Rosemary’s Baby (1968)
written and directed by Roman Polanski
based on the novel by Ira Levin
Rating: 3.5 / 4
I’m not a fan of Mia Farrow’s. I don’t know anything about the work of John Cassavetes and, since I’m an atheist, I don’t believe in God or in his buddy the Devil. Having said all that, after finally watching it a couple of months ago, I still can’t get Rosemary’s Baby out of my head. It’s that good.

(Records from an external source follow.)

Formula  Space group  System  measured  Method  Remark  Result
ordered Zn0.25Cd0.75Te  I-42m  -  -  HISS+SOC  -  computed smallest direct gap 1.657 eV
YPtSb  F-43m  -  -  r2SCAN  -  isotropic shear modulus μ (Hill approximation) 52.77 GPa; Hill-averaged Young's modulus 136.1 GPa; C11 177.6 GPa; C12 72.86 GPa; C44 53.05 GPa; highest Γ-point phonon frequency of the simulation cell 204.7 cm^-1
TaNb2V3Mn6  Cmmm  -  -  HSE06  -  cell volume per atom 12.8 Å³/atom
Y2Mn4Sn3Si  Amm2  -  -  PBEsol  not the ground state  E_f -0.27 eV/atom
CdHg2S3  P1  -  -  r²SCAN+D3(BJ)  doubtful  HgS–CdS mixing energy (P3221 endmembers as reference) 21.23 meV/atom
alpha-Mg2C3  -  (001) biaxial strain, ε = -1.2%  -  HSE06  -  cell volume per atom 12.3 Å³/atom
Heusler MnCo2Si  Fm-3m  (110) biaxial strain, ε∥ = +4.5%, ε⊥ = 0  unstrained MnCo2Si (L21, Fm-3m): ordered moment = 3.6 μB (for Mn)  PBEsol  -  DOS within ~0.2 eV of EF 0.336 states/eV per atom; mean magnitude of the group velocity on the Fermi surface 4.752 10⁵ m/s; spin polarisation near the Fermi level 98.19 %; largest local spin magnetic moment μ_spin 3.025 Bohr magnetons; E_strained − E_unstrained 68.22 meV/atom; average in-plane stress (tensile positive) 20.03 GPa
CsRbLi2I4  Imm2  -  -  DD-RSH-CAM  -  computed band-gap energy 6.23 eV
VMoSi  Ima2  -  -  HSE06  -  computed band-gap energy 0.00 eV
V5Mo3  Cmmm  -  -  PBEsol  -  lowest zone-centre optic mode frequency (negative when imaginary) 152.9 cm^-1; electron-phonon interaction constant lambda 0.549; electron mean free path at 300 K 5.053 nm
rhombohedral Se  R-3  -  -  vdW-DF3-opt2  -  lowest zone-centre optic mode frequency (negative when imaginary) 86.20 cm^-1
BaCuSn2  R-3m  -  -  PBEsol  -  lowest zone-centre optic mode frequency (negative when imaginary) 75.57 cm^-1; ab-plane electron-phonon resistivity at 300 K 19.74 μΩ-cm; phonon-limited resistivity along the c axis at 300 K 33.13 μΩ-cm; electron-phonon interaction constant lambda 0.312; electron mean free path at 300 K 10.68 nm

First-principles data

At the r2SCAN meta-GGA level, Sr2CN2F2 (space group P-3m1, #164) (remark: doubtful) shows a hole mass (harmonic mean over directions) of 6.372 m_e.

First-principles data

B1 PbS; DFT-LDA; cell volume per atom 25.1 Å^3/atom; vs experimental value: volume = 25.86 Å³/atom (120 K, diffraction)
CdZnS<sub>2</sub> (P-4m2, tetragonal); PET-OMAD-S (machine-learned potential); cell volume per atom 21.8 Å^3/atom
AlB<sub>2</sub>N<sub>3</sub> (I-4m2, tetragonal), under biaxial strain of -1.6% in the (001) plane; DFT (PBEsol); cell volume per atom 7.1 Å^3/atom
Li<sub>2</sub>CaGeO<sub>4</sub> (I-42m, tetragonal); DFT (PBE); cell volume per atom 11.4 Å^3/atom; vs experimental value: volume = 10.89 Å³/atom (diffraction)
B2 IrAl, under 8 GPa; AM05; cell volume per atom 12.9 Å^3/atom
hexagonal-diamond Ge (P63/mmc); DFT (PBEsol); cell volume per atom 22.8 Å^3/atom; vs experimental value: Ge (Fd-3m): volume = 22.64 Å³/atom (298 K, diffraction)
2H-AlN, under biaxial strain of -1% in the (0001) plane; r2SCAN meta-GGA; cell volume per atom 10.2 Å^3/atom; vs experimental value: unstrained AlN (P63mc): volume = 10.43 Å³/atom (diffraction)
LiBC (P6<sub>3</sub>/mmc, hexagonal), uniaxially strained by +1% along [1-100]; DFT (PBEsol); cell volume per atom 7.6 Å^3/atom
hexagonal diamond Si; DFT-LDA; cell volume per atom 19.9 Å^3/atom; vs experimental value: Si (Fd-3m): volume = 20.02 Å³/atom (298 K, diffraction)
zinc blende AlAs (F-43m, cubic), under 2 GPa; MACE-MPA-0 (machine-learned potential); cell volume per atom 22.9 Å^3/atom; vs experimental value: AlAs (F-43m) at ambient pressure: volume = 22.67 Å³/atom (diffraction)
face-centered cubic Ti; DFT (PBE); cell volume per atom 17.4 Å^3/atom; vs experimental value: Ti (P63/mmc): volume = 17.64 Å³/atom (diffraction)
MgZnO2 (P3m1); DFT (PBEsol); cell volume per atom 11.8 Å^3/atom
tetragonal SrMoO<sub>4</sub>; DFT-LDA; cell volume per atom 13.7 Å^3/atom; vs experimental value: volume = 14.55 Å³/atom (diffraction)
Ge3Si (P-4m2), +4.5% uniaxial strain along [001]; DFT (PBEsol); cell volume per atom 22.5 Å^3/atom
rock salt LiH; TPSS; cell volume per atom 7.5 Å^3/atom; vs experimental value: volume = 8.16 Å³/atom (diffraction)
GaAlNP (Pmm2, orthorhombic); optB88-vdW; cell volume per atom 15.5 Å^3/atom
zinc blende BeS; DFT (PBE); cell volume per atom 14.5 Å^3/atom
AgMo (Cmme, orthorhombic); EAM (force field); cell volume per atom 16.8 Å^3/atom
body-centered tetragonal In, under biaxial strain of +0.5% in the (001) plane; AM05; cell volume per atom 26.1 Å^3/atom; vs experimental value: unstrained In (I4/mmm): volume = 26.02 Å³/atom (diffraction)
CdZn<sub>3</sub>S<sub>4</sub> (Cm, monoclinic); DFT (PBEsol); cell volume per atom 20.6 Å^3/atom
InAl<sub>3</sub>As<sub>4</sub> (R3m, rhombohedral); GFN1-xTB (tight binding); cell volume per atom 22.7 Å^3/atom
LaIr<sub>2</sub> (Fd-3m, cubic); PET-OMAD-S (machine-learned potential); cell volume per atom 18.7 Å^3/atom; vs experimental value: volume = 18.92 Å³/atom (diffraction)
zinc blende GaAs; DFT (PBEsol); cell volume per atom 22.7 Å^3/atom; vs experimental value: volume = 22.59 Å³/atom (diffraction)
α-Al, under biaxial strain of -1% in the (110) plane; r2SCAN meta-GGA (remark: doubtful: the k-mesh, or the interpolation on it, may be too coarse); cell volume per atom 15.8 Å^3/atom; vs experimental value: unstrained Al (Fm-3m): volume = 16.60 Å³/atom (diffraction)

First-principles data

When Fe2O3 (γ) is measured, the band gap is 2.25 eV. HSE gives Fe₂O₃ (space group Imm2) a calculated band gap of 3.82 eV.
r²SCAN+rVV10 gives Ba₂LaYSnOS₂ (space group P4/nmm) a calculated band gap of 0.00 eV.
DD-r²SCANH with spin-orbit coupling gives KZnH₃ (space group C2/c) a calculated band gap of 7.06 eV.
DD-RSH-CAM with spin-orbit coupling gives Li8Cd2As2Se3 (space group R-3m) a calculated band gap of 2.25 eV.
r²SCAN+rVV10 predicts that Ge₃Si₃₇C₄₀ (space group Cm) has a calculated band gap of 2.36 eV.
HSE gives Ba₂₅PbF₅₄ (space group Imm2) a calculated band gap of 4.13 eV.
r²SCAN+rVV10 gives Hg₂Mo₃Br₈ (space group P1̄) a calculated band gap of 2.17 eV.
r²SCAN+U predicts that Ni8CoGe7Te8O48 (space group P312) has a calculated band gap of 1.57 eV.
r²SCAN predicts that LiIrPd3CdZn2 (space group Cmme) has a calculated band gap of 0.00 eV.
G0W0 with spin-orbit coupling gives LuYO₃ (space group R3̄) a calculated band gap of 6.38 eV.
r²SCAN gives AgPH2 (space group P3121) a calculated band gap of 2.85 eV.
HSE predicts that ZnSbO₃F (space group Immm) has a calculated band gap of 3.08 eV.
DD-RSH-CAM with spin-orbit coupling gives Sc₄Se₃SCl₄ (space group P2/c) a calculated band gap of 3.13 eV.
HSE gives Ca6RhCu3Zn2As6 (space group P-62m) a calculated band gap of 0.00 eV.
HSE gives AlPaBr₄Cl₃F (space group P1) a calculated band gap of 3.23 eV.
HSE gives K₂ZnSiSe₄ (space group I4̄2m) a calculated band gap of 3.42 eV.
DD-r²SCANH with spin-orbit coupling predicts that V₂TeO₇ (space group P2₁2₁2₁) has a calculated band gap of 4.42 eV.
r²SCAN predicts that CsSc₄SnO₂Te₂ (space group Amm2) has a calculated band gap of 0.00 eV.
In experiments on Ba0.25Sr0.75TiO3 (alloy, Pm-3m), the band gap is 3.4 eV (film, UV-vis spectrophotometry). HSE predicts that BaSr3Ti4O12 (space group Im-3m) has a calculated band gap of 3.35 eV.
r²SCAN+U+rVV10 predicts that MgHPO₃·H₂O (space group Ama2) has a calculated band gap of 7.00 eV.
Experiment gives SiO2 (amorphous, fused silica) a band gap of 9.0 eV (298 K). HSE gives SiO₂ (space group I4/m) a calculated band gap of 7.32 eV.
r²SCAN predicts that ZnNi₂In₂Rh₂SnO₁₂ (space group R3) has a calculated band gap of 0.00 eV.
G0W0 with spin-orbit coupling predicts that ThHf₂Se₆ (space group P3̄1m) has a calculated band gap of 2.00 eV.
HSE gives Mg₆MnO₈ (space group Cmcm) a calculated band gap of 4.41 eV.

Calculated properties

Compound  Space group  Theory  Result  experiment
Sr4Bi2O9  P21/c, #14  r²SCAN  shear modulus 51.0 GPa; Young's modulus 132 GPa; Poisson ratio 0.29; density 6.55 g/cm³; hydrostatic bulk modulus 105 GPa; universal anisotropy index 0.21  -
Y8Si3PTe4  R-3m, #166  r2SCAN+rVV10  permittivity at 633 nm (ε1) 6.4; permittivity at 633 nm (ε2) 11  -
La5Ru3Ge2  I213, #199  r²SCAN  shear modulus 24.3 GPa; Young's modulus 66.1 GPa; Poisson ratio 0.36; density 7.85 g/cm³; hydrostatic bulk modulus 79.0 GPa; universal anisotropy index 0.27  -
BaFeGe2  C2/m  r²SCAN  volume 23.2 Å³ per atom  -
C9H14Cl2OTi  P21, #4  r2SCAN+rVV10  electron density of states mass 12 m_e; effective density of conduction states at 300 K 1.1e+21 per cm³; distance to the next conduction band 0.00 eV; hole mass 9.7 m_e; hole density of states mass 8.2 m_e; effective density of valence states at 300 K 5.9e+20 per cm³  -
CaMgGa4  Immm, #71  r²SCAN  permittivity at 633 nm (ε1) 6.3; permittivity at 633 nm (ε2) 46  -
FePt3  Pmmn, #59  r²SCAN  volume 14.7 Å³ per atom  FePt3 (Pm-3m): volume 14.42 Å³/atom (diffraction)
Ba2Au6Ge  P-3m1, #164  r²SCAN  field gradient Vzz (Ba) -3.86 ×10²¹ V/m²; field gradient's asymmetry (Ba) 0.00; quadrupole coupling size (Ba) 22.0 MHz; highest NQR line (Ba) 11.0 MHz; field gradient Vzz (Ge) 3.35 ×10²¹ V/m²; field gradient's asymmetry (Ge) 0.00  -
DFT results

Task: estimate the r2SCAN+D3(BJ) result for a neutral In vacancy (VIn) (site 2 of 3) in ScIn3GaN5 (space group R3m, no. 160) (supercell of 30 atoms).
Answer: calculated gap between filled and empty levels 0.181 eV

Task: estimate the r2SCAN+rVV10 result for BaTiNiAs2 (space group I-4m2, no. 119).
Answer: calculated gap between filled and empty levels 0.065 eV

Q: What does N12 give for a substitutional Pd impurity at the Ge site (PdGe) in alpha-cristobalite GeO2 (1 of 8 replaced)?
A: The calculated gap between filled and empty levels is 0.468 eV.

Task: estimate the optB88-vdW result for a neutral In vacancy (VIn) (site 1 of 5) in In5AlAs2Sb4 (space group P1, no. 1) (supercell of 36 atoms).
Answer: calculated gap between filled and empty levels 0.000 eV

| Compound | Space group | Case | Method | On-current of the p-type transistor [μA/μm] |
|---|---|---|---|---|
| AlGaAs2 | Pna21 | carriers: holes, level: amset, length: 16, thickness: 5, oxide: 1, gates: 2, supply: 0.7, off: -8 | DEVSIM, from AMSET on r2SCAN's bands | 943 |
| Ga2ZnGeAsP3 | Cm | carriers: holes, level: amset, length: 16, thickness: 5, oxide: 1, gates: 2, supply: 0.7, off: -8 | DEVSIM, from AMSET on r2SCAN's bands | 966 |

Simulation summary

When TiO₂ in the rutile structure with Zr occupying 1 of the Ti sites in 8 formula units ((110) film clamped to the lattice of SnO2, space group P1, the ideal rutile cell's axes a ≤ b, single domain at 0 K and fixed strain) is calculated with DFT (PBEsol) (remark: the same calculation in r2SCAN+rVV10 missed its lab check; functionals give different space groups; for one orientation of the dopants; seems to include a switch that may be irreversible; the cell is polar, so this may be a frozen ferroelectric's response; undoped rutile TiO2 comes out much too soft), the effective dielectric constant perpendicular to the film plane over a ±1 MV/cm field range is 94.4, the induced OOP polarization at 1 MV/cm (dielectrically stiffer sense) is 6.19 μC/cm² and the energy-storage density W at 1 MV/cm normal to the film in the stiffer sense is 2.97 J/cm³.

When the perovskite polymorph of BaZrO₃ (stress-free, space group I4/mcm, pseudocubic axes a ≤ b ≤ c, single domain at 0 K and fixed strain) is calculated with r2SCAN+rVV10 with PBEsol's Born charges and ε∞ (remark: not checked against measurements; its symmetry isn't settled), the a-axis relative permittivity between −1 and +1 MV/cm is 48.4, the electric-field-induced polarisation in the a direction at 1 MV/cm is 4.20 μC/cm² and the dielectric energy density under a field of 1 MV/cm applied along a is 2.09 J/cm³.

Computed values

amorphous InGaZnO4 of low density (4.75 g/cm³), O atom (bonded to 1 In and 2 Ga at 1.85 to 2.20 Å), defect-free, quenched sample 6
functional: r2SCAN with semicore states
remark: such values missed their lab check; a learned potential made the glass
¹⁷O NMR quadrupolar coupling parameter C_Q: 5.26 MHz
Simulation summary

DFT (r2SCAN) gives Ba2CaRuO6 (Fm-3m, #225) (remark: not the ground state) a formation enthalpy of -2.43 eV per atom. DFT (r2SCAN) gives neutral V_In (next to 1 P and 3 Sb) in In2Al4PSb5 (P1, #1) (24-atom host supercell, chemical potentials taken from the elemental phases) (remark: doubtful) a ΔEf of 2.90 eV. r2SCAN+SOC gives Mg2Pt3Pd8 (P-1, #2) an electronic DOS in a window of about ±0.4 eV centered on the Fermi energy of 0.999 states/eV per atom. AM05 gives Hf_Nb in scheelite LaNbO4 (with 25% hafnium) a net magnetic moment of the simulation cell (spin only) of 0.986 μB and a largest atomic spin magnetic moment of 0.115 μB.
SCAN run on AgSnBi (space group F-43m, cubic), neutral Sn self-interstitial (Sn_i), 24-atom supercell, referenced to the pure elements (remark: doubtful: it includes the strain energy of another functional's geometry) finished: defect formation enthalpy ΔHf = 1.3 eV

tetragonal Y-Hf-Ru compound YHf4Ru5 (110) in P4/mmm, 9.1 Å slab by HSE06 -> work function 4.19 eV
Sc3NiGa3Ge2 in P-62m, (10-10) surface, 22.9 Å film by HSE06 -> work function 3.52 eV
CaY3 in P63/mmc, (0001) surface, 11.4 Å film by r2SCAN -> work function 3.14 eV
Co2Si3 in P-3m1, (0001) surface, 18.5 Å film by HLE17 -> work function 5.81 eV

DFT results

Within DFT-LDA, a nanosheet of Bi<sub>2</sub>InSbS<sub>2</sub>Te<sub>4</sub> in Pm (3-layer) (remark: doubtful) is found to have an electron affinity χ of 4.65 eV. A nanosheet of BiSbTe<sub>3</sub> in R-3m (1 ML) was studied in r²SCAN+D4 (remark: doubtful), where its electron affinity χ equals 4.25 eV. O<sub>i</sub><sup>0</sup> in VNbC<sub>2</sub> in R-3m (28-atom simulation cell, with respect to the elemental phases) was studied in DFT (PBEsol), where its defect formation energy equals 2.11 eV. MnFe<sub>2</sub> (010) in Cmmm (d<sub>slab</sub> = 6.0 Å) was studied in DFT (PBE) (remark: doubtful), where its E<sub>surf</sub> equals 2.52 J m⁻². Experimentally, La (A3 (hexagonal), P63/mmc) has a work function of 3.3 eV (thermionic emission). face-centered cubic La (001) (d<sub>slab</sub> = 20.6 Å) was studied in DFT (PBEsol), where its electron work function equals 2.91 eV. Within r2SCAN meta-GGA, Ta<sub>V</sub> (next to 4 Si and 10 V) in V<sub>3</sub>Si in P4<sub>2</sub>/mmc (+1.5% equibiaxial strain parallel to (001), Ta doping level 4.17%) (remark: doubtful) is found to have a density of states N(E) averaged over approximately E<sub>F</sub> ± 0.4 eV of 1.073 states/eV per atom. Within DFT (PBE), TaTiSi<sub>2</sub> (100) in Cmmm (d<sub>slab</sub> = 10.5 Å) is found to have a theoretical E<sub>g</sub> of 0.00 eV. Au<sub>2</sub>MgZnPt<sub>8</sub> in Cm was studied in DFT (PBEsol), where its formation energy from the elements equals -0.23 eV/atom. Si<sub>2</sub>Se<sub>3</sub>S in P1 was studied in PBE+D3(BJ), where its formation energy from the elements equals -0.47 eV/atom. Within DFT (PBEsol), Nb<sub>Hf</sub> (site 3 of 3) in Hf<sub>5</sub>Al<sub>2</sub>C<sub>3</sub> in R-3m (Nb doping level: 6.67%) is found to have a lattice parameter a of 3.245 Å, a lattice parameter c of 50.54 Å, an average bond length at the dopant site (3 nearest neighbors) of 2.192 Å and a relative variation of the volume per atom of -0.910 %. Within DFT (PBEsol), F<sub>O</sub> in baddeleyite-type NbNO (1/8 substitution) is found to have a lattice parameter a of 4.955 Å, a cell length b of 5.029 Å, a lattice parameter c of 5.185 Å, an average bond length at the dopant site (3 nearest neighbors) of 2.173 Å and a relative variation of the volume per atom of 0.525 %. Sb substituting for Si (site 1 of 2) in MgZnSi2O6 in R3 (1 in 8) was studied in DFT-LDA, where its total spin magnetic moment of the cell equals 0.925 Bohr magnetons and its max. atomic spin moment m<sub>s</sub> equals 0.229 Bohr magnetons.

Rosemary’s Baby is a horror movie that doesn’t make you jump out of your seat of fall off your bed. There are no “Boo!” moments, no use of easy conventions like monsters or stings. Aside from some makeup, there are no elaborate special effects and the story is not necessarily a work of fantasy. But Rosemary’s Baby is scary.
The plot is very simple: A young couple moves to an apartment in an old brownstone in New York. The girl apparently becomes victim of a nefarious scheme between the old neighbors next door, her obstetrician, and – perhaps – even her husband. The object of the conspiracy is getting her pregnant by none other than… the Devil himself. It’s almost like a counterpart to the “story” of Jesus, son of God (because if God could get a woman pregnant, why not the Devil?).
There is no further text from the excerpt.